Updated

A quarter-century has passed since the nation’s first charter-school law was enacted in Minnesota, leading to arguably the most fundamental shift in public education in my lifetime.

Across the 42 states that now have charter-school laws, access to a quality education is no longer determined by the neighborhood in which a student lives. Families in these states have grown accustomed to competition and choice in the K-12 education marketplace. For nearly three million charter school students and their families, there is no going back.

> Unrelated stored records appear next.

ML estimates (not calculations):

At the ML-RPBE level, the (111) surface of ZnNi3 in Pm-3m shows an adsorption energy of OH by RPBE of 0.0 eV.

At the ML-r2SCAN meta-GGA level, C31AsN32 in Imm2 shows an electronic permittivity by r2SCAN of 3.6.

At the ML-r2SCAN meta-GGA level, the (11-20) surface of Mg2Pd6B in P63mc shows a surface energy of 1.5 J/m2.

According to ML-r2SCAN with HSE06's shift, a-Al-Hf-O-N (cation ratio Al:Hf = 70:30, N/(N+O) = 0.51) (remark: a learned potential made the glass; this method failed a lab check) has a predicted Tauc gap of 3.9 eV.

According to an ML model of the study of a defect (r2SCAN, against HSE06's band edges), bismuth-site calcium (Ca_Bi) in Ta2Bi2SrO9 in Cmc2_1 (remark: further charges may be stable) has a defect's formation energy in mid-gap, under the growth that favours it of 0.5 eV.

At the ML-r2SCAN+rVV10 level, NbSe2Br2 in C2/m shows a mean electron effective mass of 1.1 m_e.

At the ML-r2SCAN meta-GGA level, AlZr3CN in P-3m1 shows a predicted band gap of 0.0 eV.

At the ML model of the study of adsorption in HSE06+D4 (starting from r2SCAN's structures) level, the (100) surface of AuPtRhHf in I-4m2 shows an adsorption energy of CO by HSE06+D4 of -2.1 eV.

According to ML-r2SCAN+rVV10, 1L-WSi2N4 contacted by Pd(111) has a unrelaxed work of separation of 0.6 J/m².

According to ML-r2SCAN meta-GGA, Pb3Nb/Al2O3 (remark: a learned potential made the glass; this method failed a lab check) has an effective work function of 4.1 eV.

According to ML-r2SCAN+rVV10, a-SiTiAlZrOx (Si:Ti:Al:Zr = 57:27:10:6) (remark: a learned potential made the glass) has a density of 2.8 g/cm³.

According to an ML model of the study of adsorption in HSE06 (starting from r2SCAN's structures), the (11-21) surface of TiSi2 in P6_222 has an adsorption energy of H by HSE06 of -0.3 eV.

At the ML-HSE06 hybrid DFT level, Pt3Fr2Se4 in Fmmm shows a predicted band gap of 2.1 eV.

At the ML-r2SCAN+rVV10 level, TiAl(101)/Nb2O5(111) (remark: this method failed a lab check) shows a work of separation of 2.2 J/m².

At the ML-r2SCAN+rVV10 with HSE06 band edges level, CoAl(110)/SrF2(110) shows an electron barrier of 3.4 eV.

According to ML-r2SCAN with HSE06's shift, amorphous Ge20Te63Se17 (remark: a learned potential made the glass; this method failed a lab check) has a predicted Tauc gap of 0.7 eV.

* orthorhombic C₂Sc₂Ti (Cmcm): ML-vdW-DF3-opt2 estimated band gap 0.0 eV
C3H8ClNO2 (space group P21/c, No. 14) was studied in ML-r²SCAN+rVV10, where its shear modulus μ equals 7.1 GPa.
Within ML-DFT-r2SCAN, FrRbTiF6 (space group P312) is found to have an effective mass (holes) of 22.9 m₀.
GaN with an amorphous Ta0.7Ga0.3O2.2 overlayer was studied in ML-r²SCAN with hybrid band edges (remark: a learned potential made the glass; this method failed a lab check), where its conduction band offset ΔEc (positive if lower in GaN) equals 1.51 eV.
Within ML-r²SCAN+rVV10, CdS(110) (F-43m) deposited on SrS(100) (Fm-3m) (remark: this method failed a lab check) is found to have an interface separation energy of 0.53 J m⁻².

Just as critical, the 6,700 individual charter schools that have opened nationwide are serving as incubators of the most forward-thinking leaders in public education. In my home state of Arizona, families may choose from 556 public charter schools – including those that specialize in STEM instruction, the arts, college-prep, online instruction and more.

That is what happens when school leaders are freed from traditional education bureaucracy. It’s the essence of local control.

That’s why the Every Student Succeeds Act, which was enacted at the end of last year, is so monumental. Not only does this bipartisan measure return power over public education to where it rightfully belongs – the states – it also includes a provision I offered that prioritizes federal education tax dollars to expand student access to the highest-performing public charter, magnet and district schools.

Currently, the lack of additional capacity keeps an estimated one million students nationwide locked out of the charter school of their choice. I’m confident the Every Student Succeeds Act will begin to address this enrollment bottleneck.

Of course, educational performance is the best indicator of success, and research shows that students are best served when teachers, parents and schools have control over education – not Washington bureaucrats.

The latest round of data from the National Assessment of Educational Progress shows nationally that scores were flat or declining in reading and math. But Arizona charter schools bucked the trend, with charter students achieving a marked improvement.

In fact, if Arizona’s 170,000 public charter school students were measured as an individual state, that state would have ranked 2nd nationally for both eighth-grade math and reading, according to the non-partisan Center for Student Achievement. Arizona’s fourth grade charter school students did nearly as well, ranking 5th nationally in math and 7th in reading.

The emphasis in Arizona is now on replicating and expanding those schools that have discovered a winning formula, and more aggressive monitoring of overall school performance. Failing charter schools should be closed. No excuses.

The result of these combined actions is undeniable. Nearly one-third of all Arizona public schools are now charters, and charter students – as a whole – are performing on-par or better than their peers in upper-crust, northeastern states, including Massachusetts, New Hampshire, New Jersey and Vermont.

This is what is possible when decisions about our children’s education are kept local, innovation is rewarded and school leaders are empowered.

Twenty-five years later, these principles remain at the heart of a charter and school choice movement that is remaking K-12 education in Arizona and nationwide. Our children are the beneficiaries.